There's this person I keep seeing here at the library.
I know I recognize her, but I can't remember her name, or where I know her from.
I feel like she was someone who used to help me when I was in school.
I don't know if she's from my elementary or junior high school years, though.
And the worst part is, she knows me, and always says hi.
Another bad part, is that she's obviously here to help tutor someone, because she's always with someone when I see her.
And I can tell by the way she talks to them that she's there to help them learn something.
I want so badly to just ask her who she is, but I don't wanna interrupt when she's working with someone else at the time.
However, every time I get ready to leave for the day, she's already gone.
This has been going on off and on for the last few weeks now.
And yesterday, when I heard her say my name as she said hi, I knew she remembered me from somewhere.
And now, I can't stop thinking about her, because I know I've seen her before, but I just can't for my life remember where.
And, like I said above, I just wanna ask her.
I told myself that if I saw her today, that I would ask her who she was.
I would ask if I could talk to her for a bit when she was done with whoever she was talking to, then find out her name.
She knows mine, so I know I've seen her a lot before.
I have a feeling she was one of the special ed teachers who used to help me with either my reading or math when I was younger.
I just can't remember her name, though.
And just knowing that she's not here when I really want her to be, so I can get some answers, is driving me crazy.
I tried to look her up by going onto the library's website, but her picture isn't anywhere.
I tried looking her up using the name of my old elementary school, but since it was closed down in 2011, the website no longer exists.
And to make my life even harder, when I looked at the website for where I went to junior high nearly nine or ten years ago, nothing.
There were no pictures to go along with any of the names of the staff and faculty.
And I wanna ask on Facebook, but I don't know if she has it, or how I'll even come across finding her.
And because my family is only staying in our condo while our new mobile home is being set up for us, the yearbooks are still packed.
They're in boxes that are in the garage on our side of the condo we're living in at the moment.
So now, I have to wait another week or two, before I can find out through those pictures who she is, if she's even in them.
All I know is, I can still remember what her face and hair looked like.
And honestly, if I knew her name, I could say she looks the same as she did when I used to see her, if I'm right, nearly every weekday.
It just bugs the life out of me that I don't remember her name, but I know that I know her from somewhere.
Alright, if I keep talking, I'm just gonna start repeating myself more than I already have.
I said I was going to be making more posts today, and this is the first of a few more to come.
I signed on for the remaining 110 minutes, and now, there are 94 minutes remaining.

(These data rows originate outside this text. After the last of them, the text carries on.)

Relaxed structures: HfNi4Al3

In HfNi4Al3, one Al atom in 12 (8-fold site) was replaced by Ga, Cd or Pb. All runs used one cell of 32 atoms, in which the atoms and the lattice relaxed.

HfNi4Al3 (R-3m), relaxed in SOGGA (VASP):
{"group": "R-3m", "cell": {"a": 4.143, "c": 20.451}, "sites": [["Al", "3b", 0, 0, 0.5], ["Al", "6c", 0, 0, 0.2478], ["Hf", "3a", 0, 0, 0], ["Ni", "6c", 0, 0, 0.1269], ["Ni", "6c", 0, 0, 0.3794]]}

HfNi4Al3 (R-3m), relaxed in r2SCAN+rVV10+SOC (our DFT code):
{"group": "R-3m", "cell": {"a": 4.142, "c": 20.556}, "sites": [["Al", "3b", 0, 0, 0.5], ["Al", "6c", 0, 0, 0.2473], ["Hf", "3a", 0, 0, 0], ["Ni", "6c", 0, 0, 0.1268], ["Ni", "6c", 0, 0, 0.3804]]}

Ga substituting for Al (8-fold site) in HfNi4Al3 (R-3m), 1 in 12, relaxed in r2SCAN (our DFT code):
{"group": "R-3m", "cell": {"a": 8.301, "c": 20.672}, "sites": [["Al", "6c", 0, 0, 0.2527], ["Al", "9e", 0, 0.5, 0], ["Al", "18h", 0.0012, 0.5006, 0.2523], ["Ga", "3a", 0, 0, 0], ["Hf", "3b", 0, 0, 0.5], ["Hf", "9d", 0, 0.5, 0.5], ["Ni", "6c", 0, 0, 0.1182], ["Ni", "6c", 0, 0, 0.3732], ["Ni", "18h", 0, 0.5, 0.8814], ["Ni", "18h", 0.0004, 0.5002, 0.3732]]}

Ga substituting for Al (8-fold site) in HfNi4Al3 (R-3m), 1 in 12, relaxed in PBEsol (our DFT code):
{"group": "R-3m", "cell": {"a": 8.299, "c": 20.553}, "sites": [["Al", "6c", 0, 0, 0.2521], ["Al", "9e", 0, 0.5, 0], ["Al", "18h", 0.0012, 0.5006, 0.2518], ["Ga", "3a", 0, 0, 0], ["Hf", "3b", 0, 0, 0.5], ["Hf", "9d", 0, 0.5, 0.5], ["Ni", "6c", 0, 0, 0.1191], ["Ni", "6c", 0, 0, 0.373], ["Ni", "18h", 0.0001, 0.5, 0.8805], ["Ni", "18h", 0.0002, 0.5001, 0.3731]]}

Ga substituting for Al (8-fold site) in HfNi4Al3 (R-3m), 1 in 12, relaxed in SOGGA (VASP):
{"group": "R-3m", "cell": {"a": 8.288, "c": 20.45}, "sites": [["Al", "6c", 0, 0, 0.2521], ["Al", "9e", 0, 0.5, 0], ["Al", "18h", 0.0011, 0.5005, 0.2519], ["Ga", "3a", 0, 0, 0], ["Hf", "3b", 0, 0, 0.5], ["Hf", "9d", 0, 0.5, 0.5], ["Ni", "6c", 0, 0, 0.1202], ["Ni", "6c", 0, 0, 0.3731], ["Ni", "18h", 0.0001, 0.5, 0.8794], ["Ni", "18h", 0.0001, 0.5001, 0.6269]]}

Ga substituting for Al (8-fold site) in HfNi4Al3 (R-3m), 1 in 12, relaxed in r2SCAN+rVV10+SOC (our DFT code):
{"group": "R-3m", "cell": {"a": 8.286, "c": 20.563}, "sites": [["Al", "6c", 0, 0, 0.2527], ["Al", "9e", 0, 0.5, 0], ["Al", "18h", 0.0012, 0.5006, 0.2523], ["Ga", "3a", 0, 0, 0], ["Hf", "3b", 0, 0, 0.5], ["Hf", "9d", 0, 0.5, 0.5], ["Ni", "6c", 0, 0, 0.1191], ["Ni", "6c", 0, 0, 0.3732], ["Ni", "18h", 0.0001, 0.5, 0.8805], ["Ni", "18h", 0.0002, 0.5001, 0.3732]]}

Cd substituting for Al (8-fold site) in HfNi4Al3 (R-3m), 1 in 12, relaxed in r2SCAN (our DFT code):
{"group": "R-3m", "cell": {"a": 8.38, "c": 20.544}, "sites": [["Al", "6c", 0, 0, 0.2524], ["Al", "9e", 0, 0.5, 0], ["Al", "18h", 0.0002, 0.5001, 0.7476], ["Cd", "3a", 0, 0, 0], ["Hf", "3b", 0, 0, 0.5], ["Hf", "9d", 0, 0.5, 0.5], ["Ni", "6c", 0, 0, 0.1283], ["Ni", "6c", 0, 0, 0.3736], ["Ni", "18h", 0.0005, 0.5003, 0.1208], ["Ni", "18h", 0.015, 0.5075, 0.3737]]}

Cd substituting for Al (8-fold site) in HfNi4Al3 (R-3m), 1 in 12, relaxed in PBEsol (our DFT code):
{"group": "R-3m", "cell": {"a": 8.368, "c": 20.462}, "sites": [["Al", "6c", 0, 0, 0.248], ["Al", "9d", 0, 0.5, 0.5], ["Al", "18h", 0.0008, 0.5004, 0.248], ["Cd", "3b", 0, 0, 0.5], ["Hf", "3a", 0, 0, 0], ["Hf", "9e", 0, 0.5, 0], ["Ni", "6c", 0, 0, 0.1266], ["Ni", "6c", 0, 0, 0.3717], ["Ni", "18h", 0.0007, 0.5003, 0.6212], ["Ni", "18h", 0.0148, 0.5074, 0.8736]]}

Cd substituting for Al (8-fold site) in HfNi4Al3 (R-3m), 1 in 12, relaxed in SOGGA (VASP):
{"group": "R-3m", "cell": {"a": 8.35, "c": 20.396}, "sites": [["Al", "6c", 0, 0, 0.248], ["Al", "9d", 0, 0.5, 0.5], ["Al", "18h", 0.0008, 0.5004, 0.2479], ["Cd", "3b", 0, 0, 0.5], ["Hf", "3a", 0, 0, 0], ["Hf", "9e", 0, 0.5, 0], ["Ni", "6c", 0, 0, 0.1265], ["Ni", "6c", 0, 0, 0.3716], ["Ni", "18h", 0.0006, 0.5003, 0.6218], ["Ni", "18h", 0.0144, 0.5072, 0.8738]]}

Cd substituting for Al (8-fold site) in HfNi4Al3 (R-3m), 1 in 12, relaxed in r2SCAN+rVV10+SOC (our DFT code):
{"group": "R-3m", "cell": {"a": 8.356, "c": 20.471}, "sites": [["Al", "6c", 0, 0, 0.2525], ["Al", "9e", 0, 0.5, 0], ["Al", "18h", 0.0003, 0.5002, 0.7475], ["Cd", "3a", 0, 0, 0], ["Hf", "3b", 0, 0, 0.5], ["Hf", "9d", 0, 0.5, 0.5], ["Ni", "6c", 0, 0, 0.1284], ["Ni", "6c", 0, 0, 0.3736], ["Ni", "18h", 0.0005, 0.5003, 0.1213], ["Ni", "18h", 0.0146, 0.5073, 0.3738]]}

Pb substituting for Al (8-fold site) in HfNi4Al3 (R-3m), 1 in 12, relaxed in r2SCAN (our DFT code):
{"group": "R-3m", "cell": {"a": 8.393, "c": 20.734}, "sites": [["Al", "6c", 0, 0, 0.2527], ["Al", "9e", 0, 0.5, 0], ["Al", "18h", 0.0055, 0.5027, 0.2502], ["Hf", "3b", 0, 0, 0.5], ["Hf", "9d", 0, 0.5, 0.5], ["Ni", "6c", 0, 0, 0.1294], ["Ni", "6c", 0, 0, 0.3738], ["Ni", "18h", 0.0006, 0.5003, 0.8808], ["Ni", "18h", 0.0142, 0.5071, 0.3734], ["Pb", "3a", 0, 0, 0]]}

Pb substituting for Al (8-fold site) in HfNi4Al3 (R-3m), 1 in 12, relaxed in PBEsol (our DFT code):
{"group": "R-3m", "cell": {"a": 8.383, "c": 20.65}, "sites": [["Al", "6c", 0, 0, 0.2523], ["Al", "9e", 0, 0.5, 0], ["Al", "18h", 0.0052, 0.5026, 0.2498], ["Hf", "3b", 0, 0, 0.5], ["Hf", "9d", 0, 0.5, 0.5], ["Ni", "6c", 0, 0, 0.1295], ["Ni", "6c", 0, 0, 0.3736], ["Ni", "18h", 0.0005, 0.5002, 0.8803], ["Ni", "18h", 0.0144, 0.5072, 0.3734], ["Pb", "3a", 0, 0, 0]]}

Pb substituting for Al (8-fold site) in HfNi4Al3 (R-3m), 1 in 12, relaxed in SOGGA (VASP):
{"group": "R-3m", "cell": {"a": 8.365, "c": 20.566}, "sites": [["Al", "6c", 0, 0, 0.2478], ["Al", "9d", 0, 0.5, 0.5], ["Al", "18h", 0.0052, 0.5026, 0.75], ["Hf", "3a", 0, 0, 0], ["Hf", "9e", 0, 0.5, 0], ["Ni", "6c", 0, 0, 0.1265], ["Ni", "6c", 0, 0, 0.3708], ["Ni", "18h", 0.0006, 0.5003, 0.3794], ["Ni", "18h", 0.0135, 0.5068, 0.8736], ["Pb", "3b", 0, 0, 0.5]]}

Pb substituting for Al (8-fold site) in HfNi4Al3 (R-3m), 1 in 12, relaxed in r2SCAN+rVV10+SOC (our DFT code):
{"group": "R-3m", "cell": {"a": 8.371, "c": 20.641}, "sites": [["Al", "6c", 0, 0, 0.2527], ["Al", "9e", 0, 0.5, 0], ["Al", "18h", 0.0055, 0.5028, 0.2503], ["Hf", "3b", 0, 0, 0.5], ["Hf", "9d", 0, 0.5, 0.5], ["Ni", "6c", 0, 0, 0.1291], ["Ni", "6c", 0, 0, 0.3737], ["Ni", "18h", 0.0006, 0.5003, 0.8801], ["Ni", "18h", 0.0136, 0.5068, 0.3735], ["Pb", "3a", 0, 0, 0]]}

And for some reason, until I don't have anything else in my head to write, or it's time to get off and go home, I'm gonna keep writing.
So, the posts are gonna keep coming for a little while.
And if you actually read all of these, and like any of them, thank you so much!
I don't write these for views, I just write these because I wanna get thoughts that are in my head out.
And since I don't have someone to talk to, like I said in one of my previous posts, this is kinda like a diary for me.
I just write, and it's up to you whether you wanna take the time to read it or not.
First, let me just apologize for the fact that all my posts are so long.
I just really like to write, and when it comes to making points, I just talk until I think I've made it.
It's the way my brain is, and I can't change that, but I'm trying to work on it.
Like now, I can tell that I'm starting to ramble a lot more than I should.
So I'm gonna stop with this post, and get on with the next one.